The Republican told CNN that he had spoken to investigators last summer in connection with the Department of Justice probe into the former president’s actions after losing to Joe Biden.

“I basically told them the same thing I told the special grand juries: that I follow the law and the Constitution and answered all their questions truthfully,” Mr Kemp told Kaitlan Collins.

Mr Kemp said the interview did not last very long and that he did not remember when exactly it took place.

Mr Smith has brought charges against former president Trump, accusing him of spreading lies in the months after the 2020 election which he claimed he won and alleging that the election was “stolen.”

Republican Gov. Brian Kemp speaks at an event hosted by Conservative radio host Erick Erickson on August 18, 2023 in Atlanta, Georgia.
Republican Gov. Brian Kemp speaks at an event hosted by Conservative radio host Erick Erickson on August 18, 2023 in Atlanta, Georgia. (Getty Images)

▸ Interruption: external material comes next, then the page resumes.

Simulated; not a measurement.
{"formula": "Zr2PS2", "space_group": "R-3m", "property": "plasma frequency and Fermi velocity", "method": {"name": "r²SCAN+rVV10", "program": "The DFT code and BoltzTraP2 26.3.1", "known_error": "In our tests on 28 metals, its plasma frequencies missed the measured ones by 13% in the median and were mostly too high, most of all in the magnets Fe and FeSn, at 1.7 and 2.6 times the measured."}, "notes": ["BoltzTraP2 interpolated the bands from 256 irreducible k-points. The sums over the Fermi surface are at 300 K, without spin–orbit coupling. The plasma frequency is Drude's, unscreened. All electrons are taken to have one mean free path λ, which isn't calculated. Correlations that make electrons heavier are left out."], "values": {"plasma_frequency_eV": 3.59, "rms_fermi_velocity_1e5_m_per_s": 5.62, "resistivity_times_mean_free_path_1e-16_ohm_m2": 22.2, "lowest_plasma_frequency_eV": 1.18, "highest_plasma_frequency_eV": 4.31, "resistivity_times_mean_free_path_along_best_axis_1e-16_ohm_m2": 15.4, "resistivity_times_mean_free_path_along_worst_axis_1e-16_ohm_m2": 194}, "structure": {"cell": {"a": 3.679, "c": 26.827}, "sites": [["Zr", "6c", 0, 0, 0.3917], ["P", "3a", 0, 0, 0], ["S", "6c", 0, 0, 0.2212]], "relaxed_in": "r²SCAN+rVV10", "starting_structure": "a calculated one, made by putting other elements into a structure from the Materials Project or the Crystallography Open Database and relaxing it with the learned potential PET-OMat"}, "ground_state": {"method": "r²SCAN+rVV10", "program": "dft", "energy_above_hull_meV_per_atom": 36, "magnetic_order": "none"}, "notes_on_the_results": {"notes": ["The plasma frequency is 4.31 eV in the ab plane and 1.18 along c, with a root mean square of 3.59. On their own k-mesh, these sums have 0.33 states per eV and atom at the Fermi level.", "The resistivity times λ is 15.4 × 10⁻¹⁶ Ω m² in the ab plane and 194 along c, with a harmonic mean of 22.2."]}, "run_times": {"this_property": ["r²SCAN+rVV10 single point with band energies (5 atoms, 512 k-points, bands at 88 k-points): 11 s on 4 vCPUs (AMD EPYC).", "r²SCAN+rVV10 single point with band energies, 2 runs (5 atoms, 512 k-points): 7 s (bands at 256 k-points) and 7 s (bands at 320 k-points) on 16 vCPUs (AMD EPYC).", "BoltzTraP2, band interpolation and Boltzmann transport, 2 runs (5 atoms, 3 bands): 3 s (88 irreducible k-points) and 4 s (256 irreducible k-points) on 4 vCPUs (AMD EPYC).", "Together these used 4.9 vCPU-minutes."]}}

Part of that campaign involved a phone call to Kemp from Trump, in which the beaten candidate tried to pressure the Republican governor into auditing absentee ballots. Kemp refused to do what Trump asked of him, saying at the time that it was the Secretary of State who held the power to do this.

Trump also spoke to the Secretary of State in a now-infamous call, in which he said he needed to "find" 11,780 votes, insinuating that was something Brad Raffensperger could help with.

The former president has argued that he has immunity from prosecution because he was still a sitting President at the time. Governor Kemp questioned that stance.

“I don’t think anybody is above the law,” Kemp said. “A Democrat, a Republican, an independent, myself or anybody else, so that is my personal opinion.”

Collins asked him if the DOJ case should go to trial before November’s election so that voters could decide on who to support based on the outcome.

“I think most voters feel the same way I do. We are a country that was built on laws and the constitution and it’s up to us as elected leaders to be the ones that exemplify that, in a lot of ways,” Kemp continued. “I think probably they will be ruled on before the election.”

Trump also faces 13 charges relating to his attempts to overturn the 2020 result in a separate case being prosecuted in Georgia’s Fulton County. That case has come under scrutiny after it emerged District Attorney Fani Willis and prosecutor Nathan Wade had a relationship.

Kemp told CNN that voters should not get distracted by that case and that they should focus on what could happen in November instead. Despite Trump’s legal woes, Kemp said the Republican frontrunner could win again, but that he could also lose and that was his concern for his party.

A request from The Independent for further comment from the Governor went unanswered Wednesday morning.